[[ Reading passage, beginning ]]
Equilibria in Ordinal Games: A Framework based on Possibility Theory.

Equilibria in Ordinal Games: A Framework based on Possibility Theory.

Nahla Ben Amor, Helene Fargier, Régis Sabbadin

Proceedings of the Twenty-Sixth International Joint Conference on Artificial Intelligence
Main track. Pages 105-111. https://doi.org/10.24963/ijcai.2017/16

The present paper proposes the first definition of mixed equilibrium for ordinal games. This definition naturally extends possibilistic (single agent) decision theory. This allows us to provide a unifying view of single and multi-agent qualitative decision theory. Our first contribution is to show that ordinal games always admit a possibilistic mixed equilibrium, which can be seen as a qualitative counterpart to mixed (probabilistic) equilibrium.Then, we show that a possibilistic mixed equilibrium can be computed in polynomial time (wrt the size of the game), which contrasts with pure Nash or mixed probabilistic equilibrium computation in cardinal game theory.The definition we propose is thus operational in two ways: (i) it tackles the case when no pure Nash equilibrium exists in an ordinal game; and (ii) it allows an efficient computation of a mixed equilibrium.
Keywords:
Agent-based and Multi-agent Systems: Noncooperative Games
Uncertainty in AI: Uncertainty in AI
[[ Reading passage, end ]]
• [Assigned task]
In the abstract on equilibria in ordinal games, how fast can a possibilistic mixed equilibrium be computed?
[[ Data, beginning ]]
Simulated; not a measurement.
{"formula": "AgCd2AlTe4", "space_group": "I-42m", "property": "Seebeck coefficient against doping and temperature", "of": {"carriers": "electrons"}, "method": {"name": "Boltzmann equation at a constant relaxation time, on HSE06's bands with spin–orbit coupling, as our own script fitted them to its levels and r²SCAN's", "program": "The DFT code and BoltzTraP2 26.3.1"}, "notes": ["BoltzTraP2 interpolated the bands from 129 k-points that symmetry leaves distinct, and misses further points near the edges by about 1 meV.", "Each mass is that of one parabolic band with as many electrons and the same conductivity or Seebeck coefficient.", "The values without an axis are for grains of all orientations side by side.", "While one sign of carrier conducts, the coefficient depends on how the relaxation time changes with energy, and not on its length. The second set of values has scattering in proportion to the density of states, which in doped crystals missed measurements by more, nearly always falling short, and sometimes had the wrong sign.", "Doping only moves the Fermi level in the static crystal's bands, which is crude at 10²¹ per cm³. Phonon drag and polarons are left out, and whether the crystal can be so doped or so heated isn't calculated.", "The remaining notes are on the crystal's structure and ground state.", "r²SCAN+rVV10 puts Cu's and Ag's filled d levels too high, so such a compound's gap is typically 0.6 to 1.1 eV too narrow, and can close.", "With spin–orbit coupling a gap in r²SCAN+rVV10 is usually too narrow, so it needn't be nearer the real one than the gap without."], "caution": "Some of these results are doubtful; see the notes after them.", "values": {"net_doping_per_cm3": [1e+18, 1e+19, 1e+20, 1e+21], "seebeck_coefficient_microvolt_per_K": {"300 K": [-229, -80, -22, null], "600 K": [-319, -143, -47, null], "900 K": [-377, -192, -77, null]}, "seebeck_coefficient_with_scattering_by_density_of_states_microvolt_per_K": {"300 K": [-180, -45, -2, null], "600 K": [-262, -92, -2, null], "900 K": [-313, -131, -7, null]}, "seebeck_coefficient_by_axis_microvolt_per_K": {"a": {"300 K": [-229, -80, -22, null], "600 K": [-319, -143, -48, null], "900 K": [-377, -192, -78, null]}, "c": {"300 K": [-229, -79, -22, null], "600 K": [-319, -142, -46, null], "900 K": [-376, -191, -74, null]}}, "conductivity_over_relaxation_time_1e18_per_ohm_m_s": {"300 K": [0.21, 1.9, 13, null], "600 K": [0.2, 1.8, 13, null], "900 K": [0.18, 1.7, 12, null]}, "conductivity_over_relaxation_time_by_axis_1e18_per_ohm_m_s": {"a": {"300 K": [0.22, 2.0, 13, null], "600 K": [0.2, 1.8, 13, null], "900 K": [0.18, 1.7, 12, null]}, "c": {"300 K": [0.21, 1.9, 12, null], "600 K": [0.19, 1.8, 12, null], "900 K": [0.18, 1.7, 12, null]}}, "undoped_seebeck_coefficient_microvolt_per_K": {"900 K": -585}, "undoped_seebeck_coefficient_with_scattering_by_density_of_states_microvolt_per_K": {"900 K": -896}, "undoped_seebeck_coefficient_by_axis_microvolt_per_K": {"a": {"900 K": -595}, "c": {"900 K": -565}}, "undoped_conductivity_over_relaxation_time_1e18_per_ohm_m_s": {"900 K": 0.00019}, "undoped_conductivity_over_relaxation_time_by_axis_1e18_per_ohm_m_s": {"a": {"900 K": 0.00019}, "c": {"900 K": 0.00019}}, "undoped_carriers_of_each_sign_per_cm3": {"900 K": 860000000000000.0}, "fermi_level_above_the_conduction_band_bottom_eV": {"300 K": [0.01, 0.12, 0.47, null], "600 K": [-0.06, 0.1, 0.46, null], "900 K": [-0.14, 0.07, 0.44, null]}, "conductivity_mass_in_electron_masses": {"300 K": [0.13, 0.15, 0.22, null], "600 K": [0.14, 0.15, 0.23, null], "900 K": [0.16, 0.17, 0.23, null]}, "seebeck_mass_in_electron_masses": {"300 K": [0.12, 0.13, 0.16, null], "600 K": [0.13, 0.13, 0.17, null], "900 K": [0.13, 0.14, 0.19, null]}, "highest_power_factor_over_relaxation_time_1e10_W_per_m_K2_s": {"300 K": 1.4, "600 K": 3.7, "900 K": 7.9}, "doping_at_that_power_factor_per_cm3": {"300 K": 4e+18, "600 K": 1e+19, "900 K": 1e+20}, "seebeck_coefficient_at_that_power_factor_microvolt_per_K": {"300 K": -134, "600 K": -138, "900 K": -74}, "with_a_coefficient_of_at_least_100_microvolt_per_K": {"highest_power_factor_over_relaxation_time_1e10_W_per_m_K2_s": {"900 K": 6.8}, "doping_at_that_power_factor_per_cm3": {"900 K": 3e+19}, "seebeck_coefficient_at_that_power_factor_microvolt_per_K": {"900 K": -129}}, "gap_of_these_bands_eV": 1.61}, "structure": {"cell": {"a": 6.43, "c": 12.526}, "sites": [["Ag", "2a", 0, 0, 0], ["Cd", "4d", 0, 0.5, 0.25], ["Al", "2b", 0, 0, 0.5], ["Te", "8i", 0.2391, 0.2391, 0.3825]], "relaxed_in": "r²SCAN+rVV10", "starting_structure": "a calculated one, made by putting other elements into a structure from the Materials Project or the Crystallography Open Database and relaxing it with the learned potential PET-OMat"}, "ground_state": {"method": "r²SCAN+rVV10", "program": "dft", "energy_above_hull_meV_per_atom": 1, "magnetic_order": "none"}, "notes_on_the_results": {"notes": ["The bands are r²SCAN's, corrected by a fit to HSE06's own levels at 35 k-points. Near the edges the fit misses a point that is left out of it by about 1 meV, on average.", "The bands have a gap of 1.61 eV, against a gap of 1.25 eV in r²SCAN with spin–orbit coupling.", "Within 0.3 eV of their bottom, the conduction bands have minima at Γ (one valley).", "The undoped values hang on the gap, and the coefficient above all on the assumption that electrons and holes have the same relaxation time. At 900 K they hold only for a perfect crystal, since a real one's defects can outnumber so few carriers. At 900 K the coefficient can be tens of μV/K off, since the sums count no state over 18 kT from the Fermi level. At 300 and 600 K the gap is too wide for the sums to give them.", "A null Seebeck coefficient at one doping is where the Fermi level would lie over 0.5 eV beyond the gap, which wasn't calculated.", "The highest power factor is sought among the dopings of 10¹⁷ to 10²¹ per cm³ that give the coefficient the carriers' own sign, and leave the Fermi level within 0.5 eV of the gap. At 900 K it is still rising at one of those limits. At 900 K its coefficient is under 100 μV/K in size, so the carriers' own conduction of heat would leave a poor thermoelectric."], "on_the_method": {"known_error": "In our only tests with gaps over 1 eV in r²SCAN, on three oxides and TiCoSb, whose gaps reach 2.2 eV, it fell short of all 14 measured coefficients, typically by a third."}}, "run_times": {"this_property": ["r²SCAN single point, 2 runs (8 atoms): 5 s (32 k-points) and 8 s (147 k-points) on 4 vCPUs.", "r²SCAN single point with band energies, 2 runs (8 atoms, 32 k-points): 6 s (bands at 3 k-points) and 9 s (bands at 39 k-points) on 4 vCPUs.", "r²SCAN+SOC single point with band energies, 4 runs (8 atoms, 32 k-points): from 15 s (bands at 17 k-points) to 34 s (bands at 54 k-points) on 16 vCPUs (AMD EPYC), summing to 1.7 min.", "r²SCAN+SOC single point with band energies (8 atoms, 32 k-points, bands at 5 k-points): 26 s on 4 vCPUs (AMD EPYC).", "Gaussian-process model of a hybrid's correction to the bands, 3 runs: 1 s each on 4 vCPUs (AMD EPYC), summing to 3 s.", "HSE06+SOC single point with band energies, 2 runs (8 atoms, 16 k-points, light settings): 3.3 min (bands at 12 k-points) and 7.4 min (bands at 18 k-points) on 16 vCPUs (AMD EPYC).", "BoltzTraP2, band interpolation and Boltzmann transport (8 atoms, 10 bands, 129 irreducible k-points): 5 s on 4 vCPUs (AMD EPYC).", "BoltzTraP2, band interpolation and search for valleys (8 atoms, 10 bands, 129 irreducible k-points): 5 s on 4 vCPUs (AMD EPYC).", "Together these used 3.4 vCPU-hours."]}}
[[ Data, end ]]
• [The answer]
In polynomial time, with respect to the size of the game.